Fitch Ratings downgrades Goodyear
Fitch Ratings has downgraded Goodyear Tire & Rubber Co.'s senior unsecured rating from "B" to "CCC+" and the senior secured bank facilities from "B+" to "B." Fitch's Rating Outlook remains "Negative."
In its announcement of the downgrade, Fitch said approximately $5 billion of debt (as of Sept. 30, 2003) is affected.
Here's the rest of the announcement and analysis, in its entirety.
"The rating action is based on lack of resolution in the investigation and review of the company's accounting practices and certain reported financial statements. An informal inquiry by the Securities and Exchange Commission (SEC) prompted by two previous company announcements (December and October 2003) of accounting problems has now escalated into a formal SEC investigation.
"These latest issues have further delayed the filing of timely financial statements and could hinder Goodyear's access to credit facilities and external capital markets. Access to significant external capital is required in order to meet heavy debt maturities, pension funding requirements, and other cash needs over the next few years.
"The delays and questions surrounding the company's financial statements have precluded the ability to track the progress of the company's critical cost restructuring program. Furthermore, Goodyear appears not to have met the terms of its latest union contract which required the company to raise external financing prior to year-end 2003.
"The downgrade also reflects the deterioration in the relative position of the unsecured creditors vs. senior creditors due to the layering on of additional secured bank facility and the likely granting of additional security in pending and future transactions.
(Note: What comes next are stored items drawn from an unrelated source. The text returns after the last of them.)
Compound	Space group	System	Method	Remark	Surface energy [J m⁻²]
CaAu4Ag2(101) surface	I4/mmm, #139	8.5 Å slab	LDA	doubtful: it includes the strain energy of another functional's geometry	1.3
HgZnSeTe(010) surface	Pmn2_1, #31	8.7 Å slab	optPBE-vdW	doubtful: it includes the strain energy of another functional's geometry	0.2
CaTl2I4(100) surface	C2/m, #12	6.5 Å slab	SevenNet-l3i5 (machine-learned potential)	-	0.0
BaMn2PAs	I4mm	(100) surface, 3.8 Å film	MACE-MPA-0 (machine-learned potential)	-	1.1
KNa2P(110) surface	Fm-3m, #225	7.6 Å slab	SCAN+rVV10	doubtful: it includes the strain energy of another functional's geometry	0.6
Mg4Au2Sn(10-11) surface	R-3m, #166	11.9 Å slab	WC	doubtful: it includes the strain energy of another functional's geometry	1.0
Zr3Zn2O(001) surface	P4_132, #213	3.6 Å slab	optPBE-vdW	doubtful: it includes the strain energy of another functional's geometry	1.8
InAl2Sb3(010) surface	Imm2, #44	20.0 Å slab	PBEsol	-	0.6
Calculated properties

At the PET-OMat-S+D3(BJ) (machine-learned potential) level, Cd2Zn3SSe4 in No. 160 ((11-20) in-plane biaxial strain of -4.5%) (remark: without LO-TO splitting) shows an ω_max(Γ) of 334 cm-1.

According to GGA-PBEsol, anatase-type zirconium oxide in No. 141 has a largest normal-mode wavenumber at the simulation cell's Brillouin-zone center of 778.2 cm-1.

At the r²SCAN level, Ti2MoAu in No. 225 shows an enthalpy of formation of -0.3 eV per atom.

According to HSE, Li2GeMoN4 in No. 82 has a computed band gap of 2.8 eV.

At the HISS+SOC level, WPt2Cu in No. 123 shows a bulk modulus of 248 GPa.

At the r²SCAN level, YHfNi4Ga2 in No. 187 shows a volume per atom of 15 A^3/atom.

According to r²SCAN, Ba2PtAu in Amm2 has a mean density of states in a window of roughly ±0.2 eV centred on EF of 0.542 states/eV per atom and a mean Fermi velocity ⟨vF⟩ of 5.265 10⁵ m/s.

At the HSE level, MgPt2Ni in No. 65 (shear strain of +6.75% between the [010] and [100] directions) shows a net spin moment of 0.4 Bohr magnetons per atom.

According to HSE06+D3(BJ), TiVBr6 in No. 162 has an enthalpy of formation of -1.5 eV per atom.

According to r²SCAN, Pt2Ag3 in No. 71 has a volume per atom of 16 A^3/atom.

At the HISS level, Ba2PdCu in No. 160 shows a volume per atom of 38 A^3/atom.

According to Stillinger-Weber (force field), Hg3S2Te in I-4m2 has a bulk modulus of 56 GPa.

At the r²SCAN level, B4P2AsSb in No. 25 (at a pressure of 20 GPa) shows a lowest ω_opt(Γ) (< 0 if imaginary) of 142.0 cm-1, a directionally averaged lattice thermal conductivity κL at 300 K of 289.4 W m⁻¹ K⁻¹ and a direction-averaged lattice contribution to the thermal conductivity at 300 K with every element isotopically pure of 357.8 W m⁻¹ K⁻¹.

At the MACE-MPA-0+D3(BJ) (machine-learned potential) level, InGa3Te3S in No. 156 shows a volume per atom of 29 A^3/atom.

Measurements on unstrained BAs (F-43m) find a volume of 13.63 Å³/atom (diffraction). At the SCAN+rVV10 level, cubic boron monoarsenide (+2% uniaxial strain parallel to [001]) shows a volume per atom of 14 A^3/atom.

At the AM05 level, MgAg2SiS4 in No. 82 shows a computed band gap of 1.8 eV.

Computed values

Calculations on TiWO5 in Cc, monoclinic with PBE+U yield a hole mass (harmonic mean over directions) of 3.334 m_e.
Calculations on KAs4O6I in P6/mmm (+1.5% biaxial strain in the (0001) plane) with PBE yield a hole mass (harmonic mean over directions) of 1.152 m_e, an energy relative to the unstrained cell of 4.247 meV/atom and a mean in-plane stress, positive in tension of 2.348 GPa.
Calculations on Ti4Co7Ge6 in Im-3m, cubic (at 1.5 GPa) with PBE yield a density of states within about 0.4 eV of the Fermi level of 0.660 states/eV per atom.
Calculations on a sheet of GeS with PBE (remark: doubtful: it relaxed to a cell whose proportions differ from the given one's by over 8%) yield an ionization energy of 5.07 eV.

Computed values

With BEEF-vdW, we obtain for tetragonal TiW3CN3 (P4mm) (remark: doubtful: it includes the strain energy of another functional's geometry) a formation energy of -0.28 eV/atom.

With r2SCAN-L, we obtain for CdPtAl5 (P4/mmm) a formation energy of -0.22 eV/atom.

Calculations on Mg4AgCu (I422) with TM yield a formation energy of -0.05 eV/atom.

Calculations on tetragonal Cu2AuAg5 (I4/mmm) with rev-vdW-DF2 (remark: doubtful: it includes the strain energy of another functional's geometry) yield a formation energy of 0.03 eV/atom.

Calculations on hexagonal Ir2Ti3Si3 (P-62m) with r²SCAN yield a formation energy of -0.78 eV/atom.

With rVV10, we obtain for rhombohedral Y3Ge2 (R-3m) a formation energy of -0.47 eV/atom.

Calculations on orthorhombic AuCuRb2C4 (Pmmm) with MS2 yield a formation energy of 0.35 eV/atom.

With AM05, we obtain for rhombohedral ordered MgS0.25Se0.25Te0.5 (R3m) (remark: doubtful: it includes the strain energy of another functional's geometry) a formation energy of -0.99 eV/atom.

Calculations on monoclinic ZnCdCaO3 (P21/m) with HSE yield a formation energy of -1.81 eV/atom.

Calculations on AgAlSe2 (P42/m) with vdW-DF3-opt1 yield a formation energy of -0.51 eV/atom.

With GGA-PBEsol, we obtain for monoclinic Au3CaSr2Si6 (C2/m) a formation energy of -0.39 eV/atom.

Calculations on Cd3STeSe (Cm) with r²SCAN yield a formation energy of -0.69 eV/atom.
the Pd7ZnSb2As2 (001) surface (I4/mmm, #139) (14.9-Å-thick slab) was studied in GAM, where its work function φ equals 4.51 eV. S substituting for Br in Ba2HgO2Br2 (C2/m) (1 in 8) was studied in HSE, where its calculated largest eigenvalue gap in the neighborhood of the Fermi level equals 2.093 eV, its calculated energy gap between occupied and unoccupied states equals 2.001 eV and its M_tot per cell equals 1 μB. Within LDA, the (11-20) surface of Mg2Ti4CN (P-3m1) (7.6 Å film) is found to have a work function φ of 3.36 eV. RhIn5 (I4/mcm, #140) was studied in OFR2, where its density of states N(E) averaged over approximately EF ± 0.4 eV equals 0.411 states/eV per atom.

"Even as Goodyear is currently in negotiations with its banks to amend and expand its existing $1.3 billion senior secured asset-backed credit facilities (due March 2006) by $650 million of additional term loans, a material charge in its equity account resulting from the accounting problems could breach existing loan covenants.
"Goodyear had to meet a minimum consolidated net worth requirement of $2.8 billion for quarters ending in 2003. At Sept. 30, 2003, Goodyear's consolidated net worth amounted to $3.1 billion. A consolidated net loss in the fourth quarter plus a charge to equity accounts to reconcile accounts could potentially breach the minimum net worth threshold.
"The $650 million addition to the existing $1.3 billion senior secured asset-backed credit facilities currently in the works and the recently announced $650 million private financing are intended for refinancing of some earlier maturing debt as well other purposes. While these transactions may relieve some pressure on the very heavy amount of debt coming due in the next 15 months, Goodyear still faces the challenge of refinancing the $750 million senior secured U.S. revolver, $645 million senior secured U.S. term, and the $650 million senior secured European facilities, which all mature in April 2005.
"In June 2005, approximately $467 million will come due with the maturity of a Euro note issue.
"Liquidity at Sept. 30, 2003, was provided by $1 billion of cash and equivalents and $254 million of availability under committed bank lines. While the nominal cash balance shown on the period end consolidated balance sheet are significant, nearly half of the amount was held in foreign operations, which may impact the amount available for repatriation due to local operating needs, local laws, tax implications, and applicable credit facility agreements.
"In the near term, Goodyear will need substantial liquidity in its North American tire operations. Goodyear will have to make contributions of around $250-270 million for ERISA pension funding requirements. Another large cash consumption item will be working capital outlays in the first half of the year.
"Typically, Goodyear sees a significant rush of accounts receivable paydown before year-end closing, which then builds up again through the first two calendar quarters. The working capital swing can be in the hundreds of millions. Also, the Entran II legal situation will require a cash contribution of $40 million in 2004 if the current settlement proposals hold. Cash usage associated with restructuring and/or rationalization charges should amount to more than $50 million.
"Operationally, concerns remain whether problems with North American Tire operations have yet been resolved. Market share for the flagship Goodyear brand continues to slip in the critical U.S. light vehicle replacement market, dropping a half a percentage point for both passenger cars and light trucks in 2003. Overall for Goodyear, share losses amounted to about 0.3% in 2003.
"Competitive pressures from Bridgestone and Michelin, both of whom gained market share during 2003 in the U.S. replacement market, are not expected to relent.
"In addition, cost pressures continue to mount in the area of raw materials. On-going healthcare cost and pension expense increases will also burden the cost structure.
"While the Huntsville plant closure and other productivity measures which resulted from the USWA (United Steelworkers of America) union talks will help in improving asset utilization in North American tire operations, the overall picture is unclear if the productivity gains will be enough to allow North American Tire operation to be profitable in the near future."